I think I'm actually against cache_hit_waitlist because <counter>_<specialization> is supposed to represent a subset of <counter> and a waiting list hit is just a hit, so it could very well be a grace hit, and it shouldn't be presented as a sibling of cache_hit_grace.
If we touch one of the busy_* counters, they should probably all use the same waitlist_ or waitinglist_ prefix. For now we should probably leave them alone to avoid breaking setups for no good reason (we don't have VSC aliases for compatibility).
Regarding the original problem of long hit transactions, the same can happen without involving a waiting list. A hit on an object in the BOS_STREAM state (ongoing fetch) can also appear to take a long time in varnishlog. Imagine a backend serving the response headers fast, but taking a long time to produce the response body, or simply a slow or long fetch in general.

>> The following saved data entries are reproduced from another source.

Relaxed structures from a DFT study of these cases:
- a layer of atomic H on the Ir(111) surface; 15.5 H atoms/nm²
- subsurface interstitial H under the Ir(111) surface
- inward diffusion of H at the Ir(111) surface
- outward diffusion of H at the Ir(111) surface
- the transition state for diffusion of H into the Ir(111) surface

They can include metastable forms, forms that only their symmetry keeps from distorting, and reference structures, such as a clean host or a free molecule. Many lattices were held, and may come from another functional. Learned potentials proposed many of the starting structures, and made any amorphous part.

A slab (9 H and 54 Ir atoms), relaxed in rev-vdW-DF2 with the first 18 atoms held:
63
Lattice="8.1915 0 0 -4.0958 7.0941 0 0 0 24.6" pbc="T T F"
Ir 1.365 0.788 5.5
Ir 4.096 0.788 5.5
Ir 6.826 0.788 5.5
Ir 0 3.153 5.5
Ir 2.731 3.153 5.5
Ir 5.461 3.153 5.5
Ir -1.365 5.518 5.5
Ir 1.365 5.518 5.5
Ir 4.096 5.518 5.5
Ir 0 0 7.73
Ir 2.731 0 7.73
Ir 5.461 0 7.73
Ir -1.365 2.365 7.73
Ir 1.365 2.365 7.73
Ir 4.096 2.365 7.73
Ir -2.73 4.729 7.73
Ir 0 4.729 7.73
Ir 2.73 4.729 7.73
Ir 0 1.573 9.937
Ir 2.728 1.574 9.938
Ir 5.464 1.574 9.938
Ir -1.365 3.941 9.937
Ir 1.365 3.941 9.937
Ir 4.096 3.943 9.937
Ir -2.732 6.308 9.934
Ir 0 6.305 9.933
Ir 2.732 6.308 9.934
Ir 1.372 0.789 12.173
Ir 4.096 0.787 12.161
Ir 6.821 0.789 12.173
Ir 0 3.151 12.164
Ir 2.732 3.151 12.159
Ir 5.459 3.151 12.159
Ir -1.36 5.515 12.157
Ir 1.36 5.515 12.157
Ir 4.096 5.511 12.17
Ir 0 0.003 14.401
Ir 2.728 0.011 14.4
Ir 5.463 0.011 14.399
Ir 1.372 2.357 14.39
Ir 4.096 2.361 14.407
Ir 6.82 2.356 14.39
Ir 0 4.728 14.38
Ir 2.738 4.735 14.383
Ir 5.455 4.735 14.384
Ir 0.001 1.64 16.619
Ir 2.696 1.609 16.648
Ir 5.496 1.608 16.648
Ir -1.396 3.94 16.561
Ir 1.396 3.941 16.561
Ir 4.095 3.954 16.591
Ir -2.689 6.277 16.622
Ir 0 6.3 16.573
Ir 2.689 6.277 16.621
H 4.096 7.091 17.524
H 4.096 0.823 17.602
H 0 4.74 17.609
H 2.44 1.841 18.214
H 5.752 1.839 18.214
H 0.001 1.897 18.204
H 4.096 3.959 18.196
H -2.455 6.159 18.207
H 2.457 6.163 18.206

A slab (9 H and 54 Ir atoms), relaxed in rev-vdW-DF2 with the first 18 atoms held:
63
Lattice="8.1915 0 0 -4.0958 7.0941 0 0 0 24.6" pbc="T T F"
Ir 1.365 0.788 5.5
Ir 4.096 0.788 5.5
Ir 6.826 0.788 5.5
Ir 0 3.153 5.5
Ir 2.731 3.153 5.5
Ir 5.461 3.153 5.5
Ir -1.365 5.518 5.5
Ir 1.365 5.518 5.5
Ir 4.096 5.518 5.5
Ir 0 0 7.73
Ir 2.731 0 7.73
Ir 5.461 0 7.73
Ir -1.365 2.365 7.73
Ir 1.365 2.365 7.73
Ir 4.096 2.365 7.73
Ir -2.73 4.729 7.73
Ir 0 4.729 7.73
Ir 2.73 4.729 7.73
Ir 0.001 1.573 9.937
Ir 2.73 1.574 9.94
Ir 5.462 1.576 9.932
Ir -1.365 3.939 9.942
Ir 1.366 3.941 9.933
Ir 4.098 3.942 9.938
Ir -2.733 6.308 9.929
Ir 0.002 6.307 9.937
Ir 2.733 6.308 9.934
Ir 1.375 0.791 12.17
Ir 4.097 0.788 12.171
Ir 6.826 0.784 12.168
Ir 0.005 3.154 12.163
Ir 2.733 3.151 12.166
Ir 5.461 3.153 12.166
Ir -1.363 5.52 12.159
Ir 1.36 5.512 12.155
Ir 4.096 5.508 12.166
Ir 2.732 0.017 14.395
Ir 5.468 0.011 14.394
Ir 8.186 0.004 14.386
Ir 1.378 2.355 14.395
Ir 4.09 2.365 14.416
Ir 6.823 2.353 14.378
Ir -0.002 4.73 14.368
Ir 2.741 4.729 14.39
Ir 5.451 4.729 14.379
Ir -1.362 3.932 16.548
Ir 1.342 3.967 16.543
Ir -0.006 1.638 16.634
Ir 5.497 1.606 16.626
Ir 4.127 3.977 16.645
Ir -2.734 6.299 16.554
Ir 0.022 6.281 16.573
Ir 2.688 6.277 16.645
Ir 2.675 1.555 16.723
H 8.121 0.025 17.576
H 4.142 0.836 17.595
H 2.826 3.144 17.616
H -1.319 5.495 17.624
H 5.742 1.832 18.195
H -0.023 1.984 18.201
H 4.443 4.144 18.21
H 2.374 6.119 18.212
H 2.324 1.315 18.265

A slab (9 H and 54 Ir atoms), relaxed in rev-vdW-DF2 with the first 18 atoms held:
63
Lattice="8.1915 0 0 -4.0958 7.0941 0 0 0 24.6" pbc="T T F"
Ir 1.365 0.788 5.5
Ir 4.096 0.788 5.5
Ir 6.826 0.788 5.5
Ir 0 3.153 5.5
Ir 2.731 3.153 5.5
Ir 5.461 3.153 5.5
Ir -1.365 5.518 5.5
Ir 1.365 5.518 5.5
Ir 4.096 5.518 5.5
Ir 0 0 7.73
Ir 2.731 0 7.73
Ir 5.461 0 7.73
Ir -1.365 2.365 7.73
Ir 1.365 2.365 7.73
Ir 4.096 2.365 7.73
Ir -2.73 4.729 7.73
Ir 0 4.729 7.73
Ir 2.73 4.729 7.73
Ir -0.001 1.573 9.936
Ir 2.73 1.575 9.949
Ir 5.462 1.576 9.936
Ir -1.366 3.939 9.937
Ir 1.366 3.942 9.94
Ir 4.097 3.943 9.935
Ir -2.733 6.308 9.928
Ir 0 6.306 9.93
Ir 2.731 6.309 9.934
Ir 1.373 0.788 12.17
Ir 4.104 0.783 12.173
Ir 6.828 0.786 12.175
Ir -0.001 3.151 12.162
Ir 2.734 3.154 12.166
Ir 5.46 3.157 12.164
Ir -1.361 5.517 12.151
Ir 1.358 5.516 12.158
Ir 4.097 5.511 12.168
Ir 2.728 0.013 14.394
Ir 5.474 0.009 14.413
Ir 1.372 2.357 14.377
Ir 4.093 2.356 14.4
Ir 6.811 2.355 14.39
Ir -0.005 4.728 14.371
Ir 2.732 4.738 14.38
Ir 5.451 4.734 14.384
Ir 4.083 7.093 14.402
Ir 1.35 3.946 16.528
Ir 0.026 1.643 16.607
Ir 2.681 1.61 16.647
Ir -1.362 3.945 16.556
Ir 4.074 3.935 16.58
Ir -2.743 6.308 16.586
Ir -0.01 6.271 16.571
Ir 5.453 1.653 16.696
Ir 2.703 6.245 16.752
H 4.085 0.782 17.588
H 6.768 0.771 17.599
H -1.392 5.516 17.647
H 4.14 6.243 17.799
H 0.18 1.838 18.195
H 2.455 1.788 18.224
H 5.503 2.118 18.227
H 4.031 3.891 18.184
H 2.181 5.896 18.227

A slab (9 H and 54 Ir atoms), relaxed in rev-vdW-DF2 with the first 18 atoms held:
63
Lattice="8.1915 0 0 -4.0958 7.0941 0 0 0 24.6" pbc="T T F"
Ir 1.365 0.788 5.5
Ir 4.096 0.788 5.5
Ir 6.826 0.788 5.5
Ir 0 3.153 5.5
Ir 2.731 3.153 5.5
Ir 5.461 3.153 5.5
Ir -1.365 5.518 5.5
Ir 1.365 5.518 5.5
Ir 4.096 5.518 5.5
Ir 0 0 7.73
Ir 2.731 0 7.73
Ir 5.461 0 7.73
Ir -1.365 2.365 7.73
Ir 1.365 2.365 7.73
Ir 4.096 2.365 7.73
Ir -2.73 4.729 7.73
Ir 0 4.729 7.73
Ir 2.73 4.729 7.73
Ir -0.002 1.573 9.934
Ir 5.462 1.576 9.937
Ir -1.366 3.94 9.937
Ir 1.365 3.941 9.941
Ir 4.097 3.944 9.93
Ir -2.733 6.308 9.929
Ir 0 6.307 9.929
Ir 2.731 6.309 9.935
Ir 2.731 1.576 9.951
Ir -1.36 5.517 12.149
Ir 1.372 0.789 12.17
Ir 4.101 0.782 12.173
Ir 6.829 0.786 12.174
Ir -0.001 3.152 12.162
Ir 2.741 3.157 12.164
Ir 5.458 3.157 12.162
Ir 1.356 5.516 12.157
Ir 4.098 5.512 12.167
Ir 2.722 0.016 14.394
Ir 5.475 0.008 14.41
Ir 1.376 2.363 14.371
Ir 4.095 2.35 14.409
Ir 6.806 2.356 14.386
Ir -0.004 4.728 14.374
Ir 2.732 4.739 14.381
Ir 5.452 4.733 14.382
Ir 4.08 7.089 14.4
Ir 1.348 3.944 16.53
Ir 0.012 1.642 16.566
Ir 2.671 1.614 16.649
Ir -1.361 3.942 16.562
Ir 4.083 3.939 16.573
Ir -2.746 6.315 16.588
Ir -0.02 6.277 16.557
Ir 5.481 1.641 16.729
Ir 2.714 6.262 16.788
H 4.037 0.848 17.591
H -1.411 5.498 17.645
H 6.222 0.439 17.825
H 4.127 6.394 17.827
H 0.041 1.762 18.168
H 2.405 1.824 18.216
H 5.608 2.199 18.224
H 4.063 3.904 18.177
H 2.233 5.602 18.171

A slab (9 H and 54 Ir atoms), relaxed in rev-vdW-DF2 with the first 18 atoms held:
63
Lattice="8.1915 0 0 -4.0958 7.0941 0 0 0 24.6" pbc="T T F"
Ir 1.365 0.788 5.5
Ir 4.096 0.788 5.5
Ir 6.826 0.788 5.5
Ir 0 3.153 5.5
Ir 2.731 3.153 5.5
Ir 5.461 3.153 5.5
Ir -1.365 5.518 5.5
Ir 1.365 5.518 5.5
Ir 4.096 5.518 5.5
Ir 0 0 7.73
Ir 2.731 0 7.73
Ir 5.461 0 7.73
Ir -1.365 2.365 7.73
Ir 1.365 2.365 7.73
Ir 4.096 2.365 7.73
Ir -2.73 4.729 7.73
Ir 0 4.729 7.73
Ir 2.73 4.729 7.73
Ir 0 1.573 9.937
Ir 2.73 1.574 9.946
Ir 5.463 1.576 9.932
Ir -1.366 3.941 9.935
Ir 1.364 3.941 9.938
Ir 4.097 3.942 9.941
Ir -2.732 6.308 9.928
Ir 0 6.307 9.931
Ir 2.732 6.308 9.933
Ir 1.375 0.788 12.174
Ir 4.1 0.785 12.173
Ir 6.827 0.784 12.171
Ir 0.001 3.153 12.164
Ir 2.732 3.152 12.154
Ir 5.463 3.153 12.17
Ir -1.361 5.517 12.15
Ir 1.359 5.516 12.159
Ir 4.097 5.51 12.169
Ir 2.733 0.017 14.405
Ir 5.453 0.006 14.388
Ir 1.374 2.362 14.381
Ir 4.085 2.372 14.403
Ir 6.821 2.369 14.375
Ir -0.004 4.731 14.38
Ir 2.734 4.73 14.377
Ir 5.454 4.734 14.385
Ir -4.093 7.093 14.38
H 6.815 0.756 16.049
Ir 1.353 3.96 16.529
Ir 2.694 1.62 16.644
Ir -1.375 3.949 16.564
Ir 4.096 3.962 16.589
Ir -2.729 6.304 16.572
Ir 0.009 6.278 16.592
Ir 0.05 1.668 16.719
Ir 5.422 1.662 16.725
Ir 2.697 6.205 16.76
H 4.107 0.781 17.626
H -1.347 5.515 17.649
H 4.105 7.074 17.635
H 2.464 1.832 18.218
H 4.099 3.971 18.194
H 5.685 1.896 18.285
H -0.016 1.993 18.286
H 2.355 6.124 18.321

A slab (9 H and 54 Ir atoms), relaxed in rev-vdW-DF2 with the first 18 atoms held:
63
Lattice="8.1915 0 0 -4.0958 7.0941 0 0 0 24.6" pbc="T T F"
Ir 1.365 0.788 5.5
Ir 4.096 0.788 5.5
Ir 6.826 0.788 5.5
Ir 0 3.153 5.5
Ir 2.731 3.153 5.5
Ir 5.461 3.153 5.5
Ir -1.365 5.518 5.5
Ir 1.365 5.518 5.5
Ir 4.096 5.518 5.5
Ir 0 0 7.73
Ir 2.731 0 7.73
Ir 5.461 0 7.73
Ir -1.365 2.365 7.73
Ir 1.365 2.365 7.73
Ir 4.096 2.365 7.73
Ir -2.73 4.729 7.73
Ir 0 4.729 7.73
Ir 2.73 4.729 7.73
Ir 0 1.574 9.935
Ir 5.462 1.576 9.935
Ir -1.366 3.94 9.938
Ir 1.364 3.941 9.938
Ir 4.098 3.944 9.934
Ir -2.733 6.308 9.928
Ir -0.001 6.305 9.93
Ir 2.731 6.308 9.933
Ir 2.73 1.575 9.952
Ir 1.372 0.786 12.175
Ir 4.103 0.784 12.174
Ir 6.827 0.789 12.172
Ir 0.001 3.153 12.164
Ir 2.734 3.156 12.152
Ir 5.459 3.158 12.167
Ir -1.362 5.519 12.152
Ir 1.357 5.516 12.16
Ir 4.095 5.511 12.17
Ir 2.727 0.013 14.408
Ir 5.458 0.001 14.388
Ir 1.384 2.362 14.372
Ir 4.085 2.363 14.4
Ir 6.815 2.369 14.376
Ir -0.01 4.728 14.38
Ir 2.732 4.735 14.381
Ir 5.454 4.737 14.39
Ir 4.092 7.089 14.385
H 6.82 0.684 16.131
Ir 1.343 3.956 16.528
Ir 0.055 1.667 16.635
Ir -1.37 3.935 16.569
Ir 4.097 3.936 16.583
Ir -2.752 6.315 16.593
Ir 0.007 6.271 16.584
Ir 2.688 1.607 16.651
Ir 5.434 1.651 16.717
Ir 2.702 6.173 16.854
H 4.092 0.795 17.617
H -1.391 5.508 17.639
H 4.116 6.347 17.86
H 0.036 1.748 18.237
H 2.435 1.81 18.221
H 4.097 3.875 18.186
H 5.706 1.884 18.276
H 2.186 6.191 18.363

Now regarding req.<new_waitinglist_flag_tbd>, something potentially more useful could be instead a new variable req.waiting_list_time telling you the amount of time spent in a waiting list. You could probably already craft this by storing now in vcl_recv and computing the difference in vcl_{hit,miss,pass}. Keeping track of a duration can also translate fairly easily to a boolean:
if (req.waiting_list_time > 0) {
# ...
}
I'm aware that a DURATION called "something_time" can be confusing, I'm just not making an effort to find a name for the concept.